Coursework 1

This is a fairly simple coursework that is designed to:

Get everyone up and running with some command line tools.
Start to think about measuring performance and making disciplined comparisons
Getting some basic speed-ups using tbb::parallel_for.
Starting to think about how parallelism can have different effects depending on where it is added.

The coursework is due:

Mon Oct 24th

Submission is via blackboard for this coursework, as it is unfair to ask everyone to fully use git so soon.

Note that on Mon Oct 17th I will release the testing script, to allow people to self-test and debug any issues.

At various points I mention posting "issues". Issues are a way of registering bugs, but I also use them here for communication. If you want to register an issue, go to the issues page for the shared master repository. Please note that issues should include enough information to allow other people to help.

Useful things to include are:

Descriptions of what you are trying to achieve
Some idea about what is going wrong
Any alternatives you have tried
Error messages
Screenshots

This coursework is new for this year. The previous version use matlab, and seemed to dismay people, so I finally gave up and went for C++ from the start. As a consequence this coursework will contain some rough edges - I'm quite happy with that, as 4th years and MSc students should be able to deal with errors in specifications (and point them out using issues...).

Choose a platform

You can use any platform you want for development, as long as it has more than one CPU, and supports a unix-like flow.

Specific tools you'll want installed are:

A unix-like shell : I recommend Bash, which is what will turn up as the default on most platforms. If you are a hipster then something like zsh is fine I suppose.
A c++ compiler : I recommend g++, but clang is fine too. Whatever it is, it should be reasonably up to date, as we need c++11 support.
make : GNU make is usually the best option, though other variants will probably work.
git : The source control tool underlying github.

Reasonable choices are (in no particular order):

See the linked details for setup discussion on each.

---+---

Required action 1: List the five things that the Coursework 1 text calls useful to include in an issue.
Required action 2: In one or two sentences, explain why the Coursework 1 text wants the c++ compiler to be reasonably up to date.

---+---

| Formula | Case | Method | Remark | Result |
|---|---|---|---|---|
| the aqueous cleavage of the Si-N bond of Si(NH2)F2-NH2 (a cluster model of silicon nitride) by water (helped by H3PO4) | 3 further explicit waters, etchant at 1 mol/L, associative path | PBE0-D3(BJ)/SMD//B3LYP-D4 | this method missed its lab check | Gibbs energy of the reactant complex relative to the separated reactants (25 °C) 12.5 kJ/mol; Gibbs energy of the first transition state relative to the separated reactants (Si-O forms and H transfer, 25 °C) 20.6 kJ/mol; Gibbs energy of the first intermediate relative to the separated reactants (adduct, 25 °C) -20.1 kJ/mol; Gibbs energy of the second transition state relative to the separated reactants (H transfer, 25 °C) -19.9 kJ/mol; Gibbs energy of the second intermediate relative to the separated reactants (adduct, 25 °C) -57.8 kJ/mol; Gibbs energy of the third transition state relative to the separated reactants (Si-O forms, 25 °C) -32.8 kJ/mol |
| cleavage of the Ga–O bond by HCl in water for the GaF2(H2O)-OGa(OH)2(H2O) cluster model of Ga2O3 | 3 further explicit waters, etchant at 1 mol/L, its parts already together, a path on which the metal first binds the new group | r2SCAN-D4/SMD//B3LYP-D4 | this method missed its lab check; includes the metal's uptake of water; the metal may hold too few waters; forms with a further bridge, which can be much lower, were left out | Gibbs energy of the reactant complex relative to the separated reactants (25 °C) -47.5 kJ/mol; Gibbs energy of the first transition state relative to the separated reactants (Ga-Cl forms, 25 °C) -10.9 kJ/mol; Gibbs energy of the intermediate relative to the separated reactants (with the bond whole and a new group other than water on the metal, 25 °C) -49.9 kJ/mol; Gibbs energy of the second transition state relative to the separated reactants (Ga-O breaks, 25 °C) -22.4 kJ/mol; Gibbs energy of the product complex relative to the separated reactants (25 °C) -38.9 kJ/mol |
| Si–Cl cleavage through HF-assisted water attack on SiH3-Cl in aqueous solution | 3 further explicit waters, etchant at 1 mol/L, associative path | ωB97M-V/SMD//B3LYP-D4 | this method missed its lab check | Gibbs energy of the reactant complex relative to the separated reactants (25 °C) 24.1 kJ/mol; Gibbs energy of the intermediate relative to the separated reactants (adduct, 25 °C) 23.6 kJ/mol; Gibbs energy of the second transition state relative to the separated reactants (Si-Cl breaks and 4 H transfers, 25 °C) 32.5 kJ/mol; Gibbs energy of the product complex relative to the separated reactants (25 °C) 6.4 kJ/mol |
| cleavage of the Si–F bond in the SiH(SiH3)2–F cluster model of halogen-etched silicon by OH⁻ in aqueous solution | 3 further explicit waters, etchant at 1 mol/L, associative path | r2SCAN-D4/SMD//B3LYP-D4 | this method missed its lab check | Gibbs energy of the reactant complex relative to the separated reactants (25 °C) 33.5 kJ/mol; Gibbs energy of the intermediate relative to the separated reactants (adduct, 25 °C) -13.8 kJ/mol; Gibbs energy of the second transition state relative to the separated reactants (Si-F breaks, 25 °C) -8.0 kJ/mol; Gibbs energy of the product complex relative to the separated reactants (25 °C) -34.3 kJ/mol |
| aqueous cleavage of the Ge-H bond of GeH(GeH3)2-H (a cluster model of germanium) by HF with HCl | 3 further explicit waters, etchant at 1 mol/L, its parts already together, direct path with no adduct | ωB97M-V/SMD//B3LYP-D4 | this method missed its lab check | Gibbs energy of the reactant complex relative to the separated reactants (25 °C) 31.8 kJ/mol; Gibbs energy of the transition state relative to the separated reactants (Ge-F forms, Ge-H breaks and 3 H transfers, 25 °C) 120.6 kJ/mol; Gibbs energy of the product complex relative to the separated reactants (25 °C) 13.6 kJ/mol |
| aqueous cleavage of the Si-N bond of Si(OPO(OH)2)(OH)2-NHSiH3 (a cluster model of nitride in phosphoric acid) by HF with H3O⁺ | 3 further explicit waters, etchant at 1 mol/L, its parts already together, associative path | PBE0-D3(BJ)/SMD//B3LYP-D4 | this method missed its lab check | Gibbs energy of the reactant complex relative to the separated reactants (25 °C) -7.7 kJ/mol; Gibbs energy of the first transition state relative to the separated reactants (Si-F forms and H transfer, 25 °C) 4.4 kJ/mol; Gibbs energy of the intermediate relative to the separated reactants (adduct, 25 °C) -44.0 kJ/mol; Gibbs energy of the second transition state relative to the separated reactants (Si-N breaks, 25 °C) -26.4 kJ/mol; Gibbs energy of the product complex relative to the separated reactants (25 °C) -92.1 kJ/mol |
| the aqueous oxidation of the Si-H bond of Si(SiH3)3-H (a cluster model of silicon) by H2SO5 | 3 further explicit waters, etchant at 1 mol/L, its parts already together, one-step oxidation | ωB97M-V/C-PCM//B3LYP-D4 | this method missed its lab check | Gibbs energy of the reactant complex relative to the separated reactants (25 °C) 40.7 kJ/mol; Gibbs energy of the product complex relative to the separated reactants (25 °C) -391.6 kJ/mol |
| breaking of the Ge-O bond in a cluster model of GeO2, Ge(OH)2F-OGe(OH)3, by aqueous H2O2 along a pathway that preserves the latter's O-O bond | 3 further explicit waters, etchant at 1 mol/L, associative path | PBE0-D3(BJ)/SMD//B3LYP-D4 | this method missed its lab check | Gibbs energy of the reactant complex relative to the separated reactants (25 °C) 6.4 kJ/mol; Gibbs energy of the first transition state relative to the separated reactants (Ge-O forms and H transfer, 25 °C) 25.3 kJ/mol; Gibbs energy of the first intermediate relative to the separated reactants (adduct, 25 °C) 21.1 kJ/mol; Gibbs energy of the second transition state relative to the separated reactants (H transfer, 25 °C) 29.7 kJ/mol; Gibbs energy of the second intermediate relative to the separated reactants (adduct, 25 °C) 32.8 kJ/mol; Gibbs energy of the third transition state relative to the separated reactants (Ge-O breaks, 25 °C) 39.9 kJ/mol |
| the aqueous cleavage of the Si-N bond of Si(NHSiH3)2(OH)-NHSiH3 (a cluster model of silicon nitride) by H3PO4 with H3O⁺ | 3 further explicit waters, etchant at 1 mol/L, its parts already together, associative path | ωB97M-V/C-PCM//B3LYP-D4 | this method missed its lab check | Gibbs energy of the reactant complex relative to the separated reactants (25 °C) 15.9 kJ/mol; Gibbs energy of the first transition state relative to the separated reactants (Si-O forms, 25 °C) 47.3 kJ/mol; Gibbs energy of the first intermediate relative to the separated reactants (adduct, 25 °C) 17.3 kJ/mol; Gibbs energy of the second intermediate relative to the separated reactants (adduct, 25 °C) 9.4 kJ/mol; Gibbs energy of the second transition state relative to the separated reactants (H transfer, 25 °C) 0.7 kJ/mol; Gibbs energy of the third intermediate relative to the separated reactants (adduct, 25 °C) -7.8 kJ/mol |
| Hf–N bond breaking by OH⁻(aq) in the Hf(OH)3-NH2 cluster model of an oxidized Hf nitride surface | 3 further explicit waters, etchant at 1 mol/L, hydrolysis | PBE0-D3(BJ)/SMD//B3LYP-D4 | this method missed its lab check; includes the metal's uptake of water; the metal may hold too few waters | Gibbs energy of the reactant complex relative to the separated reactants (25 °C) -134.5 kJ/mol; Gibbs energy of the transition state relative to the separated reactants (Hf-N breaks, 25 °C) -90.5 kJ/mol; Gibbs energy of the product complex relative to the separated reactants (25 °C) -120.2 kJ/mol |
| aqueous cleavage of the Hf-O bond of Hf(OH)3-OZr(OH)3 (a cluster model of doped or mixed HfO2) by OH⁻ | 3 further explicit waters, etchant at 1 mol/L, hydrolysis | PBE0-D3(BJ)/SMD//B3LYP-D4 | this method missed its lab check; includes the metal's uptake of water; the metal may hold too few waters; forms with a further bridge, which can be much lower, were left out | Gibbs energy of the reactant complex relative to the separated reactants (25 °C) -82.0 kJ/mol; Gibbs energy of the transition state relative to the separated reactants (Hf-O breaks, 25 °C) -37.4 kJ/mol; Gibbs energy of the product complex relative to the separated reactants (25 °C) -60.4 kJ/mol |
| cleavage of the Ga–O bond by H2SO4 in water for the Ga(OH)2(H2O)-OGa(OH)2(H2O) cluster model of Ga2O3 | 3 further explicit waters, etchant at 1 mol/L, its parts already together, a path on which the metal first binds the new group | ωB97M-V/SMD//B3LYP-D4 | this method missed its lab check; includes the metal's uptake of water; the metal may hold too few waters; forms with a further bridge, which can be much lower, were left out | Gibbs energy of the reactant complex relative to the separated reactants (25 °C) -38.9 kJ/mol; Gibbs energy of the first transition state relative to the separated reactants (Ga-O forms, 25 °C) -21.2 kJ/mol; Gibbs energy of the intermediate relative to the separated reactants (with the bond whole and a new group other than water on the metal, 25 °C) -71.3 kJ/mol; Gibbs energy of the second transition state relative to the separated reactants (Ga-O breaks, 25 °C) -14.6 kJ/mol; Gibbs energy of the product complex relative to the separated reactants (25 °C) -43.4 kJ/mol |
| GeH2(SiH3)-SiH3 + OH⁻ + N(CH3)4⁺ reaction (aqueous, Ge-Si cleavage, SiGe cluster model) | 3 further explicit waters, etchant at 1 mol/L, its parts already together, direct path with no adduct | r2SCAN-D4/SMD//B3LYP-D4 | this method missed its lab check | Gibbs energy of the reactant complex relative to the separated reactants (25 °C) 26.7 kJ/mol; Gibbs energy of the intermediate relative to the separated reactants (with the bond broken and a new group on the center, 25 °C) 107.3 kJ/mol; Gibbs energy of the second transition state relative to the separated reactants (H transfer, 25 °C) 105.9 kJ/mol; Gibbs energy of the product complex relative to the separated reactants (25 °C) 21.0 kJ/mol |
| aqueous cleavage of the Al-O bond of Al(OH)2(H2O)-OSi(OH)3 (a cluster model of a silicate of Al) by oxalic acid | 3 further explicit waters, etchant at 1 mol/L, a path on which the metal first binds the new group | LC-ωPBE-D3(BJ)/SMD//B3LYP-D4 | this method missed its lab check; includes the metal's uptake of water; the metal may hold too few waters; forms with a further bridge, which can be much lower, were left out | Gibbs energy of the reactant complex relative to the separated reactants (25 °C) -13.0 kJ/mol; Gibbs energy of the first transition state relative to the separated reactants (Al-O forms, 25 °C) 9.4 kJ/mol; Gibbs energy of the first intermediate relative to the separated reactants (with the bond whole and a new group other than water on the metal, 25 °C) -46.2 kJ/mol; Gibbs energy of the second transition state relative to the separated reactants (Al-O forms, 25 °C) -20.3 kJ/mol; Gibbs energy of the second intermediate relative to the separated reactants (with the bond whole and a new group other than water on the metal, 25 °C) -92.7 kJ/mol; Gibbs energy of the third transition state relative to the separated reactants (H transfer, 25 °C) -51.9 kJ/mol |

---+---

Expected answer 1:
- Descriptions of what you are trying to achieve
- Some idea about what is going wrong
- Any alternatives you have tried
- Error messages
- Screenshots

Expected answer 2: The compiler should be reasonably up to date because c++11 support is needed.